- _TEXT FOR ANALYSIS_:
"The
"sixties" were born on Feb. 1, 1960 when four African American
college students staged the first sit-in at a segregated lunch counter in
Greensboro, N.C. Since then, the mythology of the '60s has dominated the
idea of youthful activism," NY Times, January 31, 2010, By Andrew B.
Lewis
"Of the
three big events of the early civil rights movement -- the 1954 Brown vs.
Board of Education decision, the 1955-56 Montgomery bus boycott and the
sit-ins -- the sit-ins have always been the least understood and, yet, the
most important for today's young activists," NY Times, January 31,
2010, By Andrew B. Lewis
"I
lived with my grandfather in the Warnersville section of Greensboro, N.C.
Most days, I walked from my grandfather's home to the campus. I walked by
that F.W. Woolworth many times wishing that I could stop in for something
to eat or a cool drink. But I could not, and unlike the "Greensboro
Four," I had neither the thought nor the courage to challenge its
practice of racial segregation by sitting in ....I am a native of
Greensboro. Each Feb. 1, I hope all Americans will join me and say, "Because
the Greensboro Four sat in, we are able to stand tall as
Americans."- USA TODAY,Gilbert H. Caldwell - Asbury Park, N.J.

- _WHAT IS NEEDED_:
In the quotations about the Greensboro sit-ins, the writer from Asbury Park, N.J., passed the F.W. Woolworth many times without stopping in. Using only what the passage says, explain in one to three sentences why he did not stop there for something to eat or drink.

- _EXCERPTED DATA_:
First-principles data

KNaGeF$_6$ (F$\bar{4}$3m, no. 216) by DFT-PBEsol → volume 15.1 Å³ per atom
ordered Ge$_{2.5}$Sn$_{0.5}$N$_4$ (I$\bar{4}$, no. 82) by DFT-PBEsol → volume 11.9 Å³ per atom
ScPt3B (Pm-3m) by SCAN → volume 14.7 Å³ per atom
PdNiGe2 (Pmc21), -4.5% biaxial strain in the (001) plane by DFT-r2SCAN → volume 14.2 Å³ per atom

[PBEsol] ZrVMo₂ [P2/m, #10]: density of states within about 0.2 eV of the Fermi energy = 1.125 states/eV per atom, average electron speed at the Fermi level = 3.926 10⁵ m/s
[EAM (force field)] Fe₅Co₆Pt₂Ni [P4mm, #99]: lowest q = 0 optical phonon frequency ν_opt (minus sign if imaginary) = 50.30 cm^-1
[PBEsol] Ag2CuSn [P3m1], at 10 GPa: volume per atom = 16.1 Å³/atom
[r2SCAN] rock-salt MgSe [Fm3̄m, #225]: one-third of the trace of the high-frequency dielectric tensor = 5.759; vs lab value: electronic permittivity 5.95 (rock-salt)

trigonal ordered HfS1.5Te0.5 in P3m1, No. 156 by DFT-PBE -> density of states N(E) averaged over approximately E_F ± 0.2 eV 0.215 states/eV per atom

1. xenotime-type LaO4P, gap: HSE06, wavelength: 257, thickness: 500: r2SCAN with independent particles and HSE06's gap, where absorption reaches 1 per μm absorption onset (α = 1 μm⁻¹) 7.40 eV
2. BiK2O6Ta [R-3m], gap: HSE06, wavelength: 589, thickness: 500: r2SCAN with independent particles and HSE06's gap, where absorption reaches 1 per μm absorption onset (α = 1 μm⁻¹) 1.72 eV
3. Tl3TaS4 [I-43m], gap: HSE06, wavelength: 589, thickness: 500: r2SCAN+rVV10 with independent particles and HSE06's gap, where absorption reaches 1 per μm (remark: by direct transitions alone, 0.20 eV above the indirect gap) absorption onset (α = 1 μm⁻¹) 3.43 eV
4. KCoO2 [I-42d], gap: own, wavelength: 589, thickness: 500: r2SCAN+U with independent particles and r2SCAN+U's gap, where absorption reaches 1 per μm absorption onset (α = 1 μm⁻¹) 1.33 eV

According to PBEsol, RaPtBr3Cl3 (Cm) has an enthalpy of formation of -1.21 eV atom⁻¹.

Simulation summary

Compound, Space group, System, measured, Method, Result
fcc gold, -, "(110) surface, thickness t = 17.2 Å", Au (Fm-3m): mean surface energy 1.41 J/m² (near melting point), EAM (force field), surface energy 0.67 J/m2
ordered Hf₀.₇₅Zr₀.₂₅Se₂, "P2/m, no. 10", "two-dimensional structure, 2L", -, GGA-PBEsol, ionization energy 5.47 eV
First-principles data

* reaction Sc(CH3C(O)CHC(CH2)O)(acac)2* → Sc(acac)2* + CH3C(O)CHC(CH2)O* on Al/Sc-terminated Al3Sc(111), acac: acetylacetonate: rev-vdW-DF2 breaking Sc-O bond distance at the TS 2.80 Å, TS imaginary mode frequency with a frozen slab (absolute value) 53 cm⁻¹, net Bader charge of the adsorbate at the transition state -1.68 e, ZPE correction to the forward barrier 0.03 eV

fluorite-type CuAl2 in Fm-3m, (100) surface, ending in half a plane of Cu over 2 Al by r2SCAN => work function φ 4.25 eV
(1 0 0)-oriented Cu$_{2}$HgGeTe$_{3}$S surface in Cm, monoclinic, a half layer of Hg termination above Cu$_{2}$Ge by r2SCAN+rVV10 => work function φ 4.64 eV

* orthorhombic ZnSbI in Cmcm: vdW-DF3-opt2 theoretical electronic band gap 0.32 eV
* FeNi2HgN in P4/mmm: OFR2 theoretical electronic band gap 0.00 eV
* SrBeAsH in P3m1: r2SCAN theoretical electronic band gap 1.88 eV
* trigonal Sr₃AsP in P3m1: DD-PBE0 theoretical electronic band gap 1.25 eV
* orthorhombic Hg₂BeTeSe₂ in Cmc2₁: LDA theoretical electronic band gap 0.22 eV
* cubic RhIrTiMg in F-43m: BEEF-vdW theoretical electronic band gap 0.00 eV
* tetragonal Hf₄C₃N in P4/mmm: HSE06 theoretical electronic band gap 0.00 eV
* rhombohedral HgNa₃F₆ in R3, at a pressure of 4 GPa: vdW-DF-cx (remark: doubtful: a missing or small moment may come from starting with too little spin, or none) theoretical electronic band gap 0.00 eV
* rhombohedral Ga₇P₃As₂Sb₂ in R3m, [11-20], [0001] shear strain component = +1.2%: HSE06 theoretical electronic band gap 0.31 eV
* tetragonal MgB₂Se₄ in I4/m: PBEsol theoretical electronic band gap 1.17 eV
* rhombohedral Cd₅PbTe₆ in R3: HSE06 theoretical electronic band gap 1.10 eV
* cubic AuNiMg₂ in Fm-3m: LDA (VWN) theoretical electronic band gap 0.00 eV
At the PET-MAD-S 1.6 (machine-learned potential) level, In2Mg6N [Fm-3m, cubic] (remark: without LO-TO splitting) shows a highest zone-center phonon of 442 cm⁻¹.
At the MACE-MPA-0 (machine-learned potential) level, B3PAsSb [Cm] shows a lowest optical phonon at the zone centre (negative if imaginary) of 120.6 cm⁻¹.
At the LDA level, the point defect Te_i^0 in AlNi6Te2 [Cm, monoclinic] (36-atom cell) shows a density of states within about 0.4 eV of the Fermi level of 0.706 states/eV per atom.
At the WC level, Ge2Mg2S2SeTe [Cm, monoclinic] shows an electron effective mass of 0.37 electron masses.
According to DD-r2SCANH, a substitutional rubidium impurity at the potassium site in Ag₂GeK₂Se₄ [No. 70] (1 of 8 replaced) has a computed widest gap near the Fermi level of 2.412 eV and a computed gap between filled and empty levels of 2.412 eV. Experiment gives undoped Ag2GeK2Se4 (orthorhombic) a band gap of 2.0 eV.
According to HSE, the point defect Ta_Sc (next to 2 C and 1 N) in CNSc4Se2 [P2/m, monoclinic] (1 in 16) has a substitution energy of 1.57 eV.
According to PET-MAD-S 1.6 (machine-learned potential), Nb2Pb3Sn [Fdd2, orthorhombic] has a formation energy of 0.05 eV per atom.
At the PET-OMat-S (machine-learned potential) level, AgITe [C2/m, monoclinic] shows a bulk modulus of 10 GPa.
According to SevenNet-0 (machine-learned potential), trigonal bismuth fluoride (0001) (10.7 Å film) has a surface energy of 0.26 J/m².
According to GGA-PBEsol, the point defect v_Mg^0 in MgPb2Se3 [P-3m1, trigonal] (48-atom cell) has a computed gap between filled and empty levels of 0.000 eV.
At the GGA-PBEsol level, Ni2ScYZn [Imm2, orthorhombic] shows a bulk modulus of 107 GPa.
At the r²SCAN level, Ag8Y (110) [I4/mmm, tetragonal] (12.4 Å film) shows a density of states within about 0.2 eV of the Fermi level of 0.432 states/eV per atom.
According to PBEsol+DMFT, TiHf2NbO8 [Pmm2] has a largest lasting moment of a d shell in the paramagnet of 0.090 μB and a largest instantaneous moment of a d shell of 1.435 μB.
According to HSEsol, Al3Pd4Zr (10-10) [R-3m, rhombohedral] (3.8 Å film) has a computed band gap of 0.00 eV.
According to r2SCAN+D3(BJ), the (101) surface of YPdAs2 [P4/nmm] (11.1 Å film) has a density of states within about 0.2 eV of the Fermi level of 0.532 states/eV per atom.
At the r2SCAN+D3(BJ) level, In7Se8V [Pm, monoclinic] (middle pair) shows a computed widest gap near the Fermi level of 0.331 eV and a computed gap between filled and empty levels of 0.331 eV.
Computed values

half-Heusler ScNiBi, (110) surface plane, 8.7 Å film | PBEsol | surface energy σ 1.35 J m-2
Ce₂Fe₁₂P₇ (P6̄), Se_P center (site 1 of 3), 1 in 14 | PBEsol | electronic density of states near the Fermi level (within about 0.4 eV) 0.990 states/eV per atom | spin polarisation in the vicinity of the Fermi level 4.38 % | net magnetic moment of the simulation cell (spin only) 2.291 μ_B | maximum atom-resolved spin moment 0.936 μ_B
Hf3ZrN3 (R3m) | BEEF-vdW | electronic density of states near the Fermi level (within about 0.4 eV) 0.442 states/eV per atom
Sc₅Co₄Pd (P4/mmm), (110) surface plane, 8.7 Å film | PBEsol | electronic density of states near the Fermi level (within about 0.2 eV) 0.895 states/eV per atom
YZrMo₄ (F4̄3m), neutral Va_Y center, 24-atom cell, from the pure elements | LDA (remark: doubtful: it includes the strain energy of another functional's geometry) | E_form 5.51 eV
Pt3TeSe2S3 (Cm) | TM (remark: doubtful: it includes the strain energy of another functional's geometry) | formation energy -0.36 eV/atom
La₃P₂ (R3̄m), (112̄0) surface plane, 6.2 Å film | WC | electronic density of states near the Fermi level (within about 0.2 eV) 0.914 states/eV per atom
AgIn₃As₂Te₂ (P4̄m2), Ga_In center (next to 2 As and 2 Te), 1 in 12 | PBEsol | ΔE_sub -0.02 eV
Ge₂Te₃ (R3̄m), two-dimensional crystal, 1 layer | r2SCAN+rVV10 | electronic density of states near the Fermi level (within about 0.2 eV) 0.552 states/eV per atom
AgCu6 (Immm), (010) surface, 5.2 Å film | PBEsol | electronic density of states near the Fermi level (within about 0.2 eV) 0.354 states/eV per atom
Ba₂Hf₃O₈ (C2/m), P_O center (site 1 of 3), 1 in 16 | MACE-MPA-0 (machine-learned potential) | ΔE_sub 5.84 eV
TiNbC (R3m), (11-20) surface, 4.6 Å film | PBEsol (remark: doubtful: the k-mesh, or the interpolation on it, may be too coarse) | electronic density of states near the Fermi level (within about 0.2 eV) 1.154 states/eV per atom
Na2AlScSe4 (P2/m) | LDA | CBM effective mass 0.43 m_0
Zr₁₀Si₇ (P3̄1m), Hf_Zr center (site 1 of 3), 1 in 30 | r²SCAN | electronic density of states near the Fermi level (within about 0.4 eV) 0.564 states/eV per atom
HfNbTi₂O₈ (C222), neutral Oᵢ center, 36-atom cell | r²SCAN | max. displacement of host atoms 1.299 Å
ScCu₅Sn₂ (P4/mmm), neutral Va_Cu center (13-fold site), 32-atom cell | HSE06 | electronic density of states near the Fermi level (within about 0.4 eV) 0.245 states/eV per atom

- _ANSWER TO THE PROBLEM_:
He could not stop in because the F.W. Woolworth practiced racial segregation. Unlike the "Greensboro Four," he had neither the thought nor the courage to challenge that practice by sitting in.